Tuesday, October 15, 2013

Faith - why is it so uncomfortable?

I have been thinking a lot about faith recently.

To provide some perspective, my faith story is probably similar to a lot of people: I grew up in the church and grew up believing that Jesus is the Son of God and that by His grace I am forgiven of all my sins. I went to Bible college because I did not know what else to do with myself, and I spent six years studying the Bible. Following graduation, I became rather apathetic about my faith. Honestly, I was confused by all the Biblical training I had received rather than enlightened. So many Christians are divisive about theology, and I did not know what to think about a faith that had seemed so simple when I was 7. I still believed, but I let my faith take a backseat to everything else going on. Only recently have I started making a daily habit of reading my Bible and praying again. I believe that faith is not easy nor for the weak-hearted. Sure, I still have a lot of questions and uncertainties, but I believe that part of what makes faith so beautiful is trust - a trust in God that goes beyond my need for questions answered.

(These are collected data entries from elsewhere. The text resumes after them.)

Relaxed structures from a DFT study of an adlayer of Me-amd on Cu(111)

They can include metastable forms and reference structures, such as a clean host or a free molecule. Learned potentials proposed many of the starting structures, and made any amorphous part.

A slab (C12Cu100H27N6), relaxed in rev-vdW-DF2 with the first 50 atoms held:
145
Lattice="12.7551 0 0 -6.3776 11.0463 0 0 0 25" pbc="T T F"
Cu 1.275 0.736 6
Cu 3.826 0.736 6
Cu 6.378 0.736 6
Cu 8.929 0.736 6
Cu 11.48 0.736 6
Cu 0 2.946 6
Cu 2.551 2.946 6
Cu 5.102 2.946 6
Cu 7.653 2.946 6
Cu 10.204 2.946 6
Cu -1.276 5.155 6
Cu 1.275 5.155 6
Cu 3.826 5.155 6
Cu 6.378 5.155 6
Cu 8.929 5.155 6
Cu -2.551 7.364 6
Cu 0 7.364 6
Cu 2.551 7.364 6
Cu 5.102 7.364 6
Cu 7.653 7.364 6
Cu -3.827 9.573 6
Cu -1.276 9.573 6
Cu 1.275 9.573 6
Cu 3.826 9.573 6
Cu 6.378 9.573 6
Cu 0 0 8.083
Cu 2.551 0 8.083
Cu 5.102 0 8.083
Cu 7.653 0 8.083
Cu 10.204 0 8.083
Cu -1.276 2.209 8.083
Cu 1.276 2.209 8.083
Cu 3.826 2.209 8.083
Cu 6.378 2.209 8.083
Cu 8.929 2.209 8.083
Cu -2.551 4.418 8.083
Cu 0 4.418 8.083
Cu 2.551 4.418 8.083
Cu 5.102 4.418 8.083
Cu 7.653 4.418 8.083
Cu -3.827 6.628 8.083
Cu -1.276 6.628 8.083
Cu 1.275 6.628 8.083
Cu 3.826 6.628 8.083
Cu 6.378 6.628 8.083
Cu -5.102 8.837 8.083
Cu -2.551 8.837 8.083
Cu 0 8.837 8.083
Cu 2.551 8.837 8.083
Cu 5.102 8.837 8.083
Cu 5.103 1.483 10.11
Cu 7.642 1.49 10.111
Cu 6.362 3.696 10.129
Cu 8.918 3.687 10.122
Cu -2.561 5.89 10.115
Cu 5.102 5.91 10.115
Cu 7.64 5.895 10.123
Cu -3.844 8.111 10.11
Cu -2.558 10.306 10.093
Cu 0.012 10.308 10.124
Cu 2.57 10.3 10.15
Cu 2.516 1.479 10.159
Cu 10.233 1.455 10.156
Cu 3.78 3.647 10.162
Cu -1.254 3.674 10.152
Cu 0.025 5.896 10.2
Cu 2.545 5.895 10.167
Cu -1.252 8.08 10.156
Cu 1.271 8.074 10.206
Cu 3.792 8.115 10.238
Cu 6.369 8.144 10.159
Cu -5.131 10.349 10.207
Cu 5.108 10.308 10.219
Cu -0.016 1.477 10.274
Cu 1.267 3.697 10.254
Cu 3.892 0.704 12.09
Cu 8.848 0.781 12.107
Cu 10.139 2.96 12.145
Cu 3.905 5.102 12.106
Cu -1.342 5.199 12.14
Cu -2.61 7.364 12.146
Cu -3.768 9.565 12.136
Cu -1.273 9.602 12.142
Cu 6.378 0.744 12.186
Cu 5.131 2.928 12.183
Cu 7.627 2.968 12.198
Cu 6.393 5.155 12.202
Cu 8.908 5.152 12.2
Cu 5.121 7.345 12.18
Cu 7.663 7.328 12.155
Cu 1.262 9.594 12.181
Cu 1.33 0.752 12.34
Cu 2.58 2.909 12.345
Cu -0.086 3.019 12.312
Cu 1.327 5.188 12.336
Cu -0.071 7.402 12.319
Cu 3.792 9.591 12.327
Cu 6.458 9.552 12.312
Cu 11.422 0.717 12.363
Cu 2.576 7.344 12.36
N 1.985 1.837 14.12
N 1.976 6.201 14.132
N 4.402 10.742 14.13
H 3.903 0.96 14.209
H 9.129 1.003 14.241
H 3.871 5.266 14.192
N 0.015 3.046 14.286
N -0.026 7.351 14.3
N 6.388 9.563 14.297
H -1.76 8.506 14.425
H -1.536 4.435 14.465
H -4.452 8.761 14.5
C 9.664 0.282 14.883
C 3.062 1.194 14.883
C 0.966 2.344 14.867
C 3.065 5.569 14.883
C 0.988 6.751 14.889
C 5.297 10.031 14.868
C -1.02 3.687 15.088
C -1.065 7.986 15.102
C 7.375 8.841 15.087
H 2.543 10.577 15.208
H 2.75 0.24 15.347
H 7.055 7.806 15.317
H 10.963 2.973 15.431
H 2.74 4.649 15.405
H 3.53 6.254 15.616
H 3.471 1.857 15.667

Now that you have the background, let's jump to the present day.

Forrest and I were very unexpectedly witnessed to last night. 

I knew it was bound to happen, we do live in Idaho after all; however, I was surprised by how unsettled it made me feel.

I don't know if I felt weird because we were in someone's home and there was no polite way to escape or because I was not expecting it and did not know how to respond.

What I do know is that when the gentleman started to read from the Book of Mormon and I saw my daughter watching and listening I wanted to clasp my hands over her ears. I was afraid. Yes, I am embarrassed to admit it, but I was afraid.

I keep thinking about this reaction, this fear. My roots tell me that this reaction is normal because Mormonism is wrong, Christianity is right. Perhaps there is truth to that, but it does make me wonder how other people feel about my faith. When I have been so bold as to share my faith with some unsuspecting person, have I made them feel uncomfortable or fearful or even angry? I don't know. 

Do I admire this young couple for sharing their faith even though I could tell they were nervous to do so? Yes, of course! Do I have the same boldness to share my faith right back? Unfortunately, no. I am fearful to share my faith (though I am doing it right now) because I don't want to make anyone uncomfortable.

Hm. I don't think that is a very good reason. It is a good excuse, but not a very good reason.

Life is full of people making people feel uncomfortable. So, maybe the heart of this matter is the heart behind the matter. Is it my intention and desire to make people uncomfortable because I'm right and they're wrong and they better conform to my way of thinking?! Hell no. Is it my intention to share my faith and my beliefs without any judgment of the other person? Yes. I want you to know me and that includes the very personal and uncomfortable piece of faith. But shouldn't that also mean that if I want to know you I should be okay with your personal and uncomfortable piece of faith? We can agree to disagree?

Forrest and I have talked about this witnessing experience quite a bit and we agree on something very basic - we like and admire this young couple and wouldn't mind spending time with them; however, they need to know that we're not interested in converting to Mormonism just like I'm sure they're not interested in converting to Christianity. It all comes down to respect, I suppose.

This topic makes me very uncomfortable. I realize that some of you reading this do not share my beliefs and might be offended by what I am saying. I don't want to offend you! Now that I think about it, the young couple who shared their faith with us probably did not want to offend us either...but they did it anyway. They did it respectfully, and I admire them for that. I only hope that I can do the same.

If you're interested in more details about what I believe, I'd love to share them with you. You can either leave a comment or email me at elizabethcheri (at) gmail (dot) com.

Thanks for reading my ramblings.
xo
Elizabeth



1 comment:

tokyotuesday said...

Oh my, I feel like you've expressed what I couldn't put down in words. I totally understand about the discomfort. I'm still trying to come to terms with it myself. Thanks for sharing.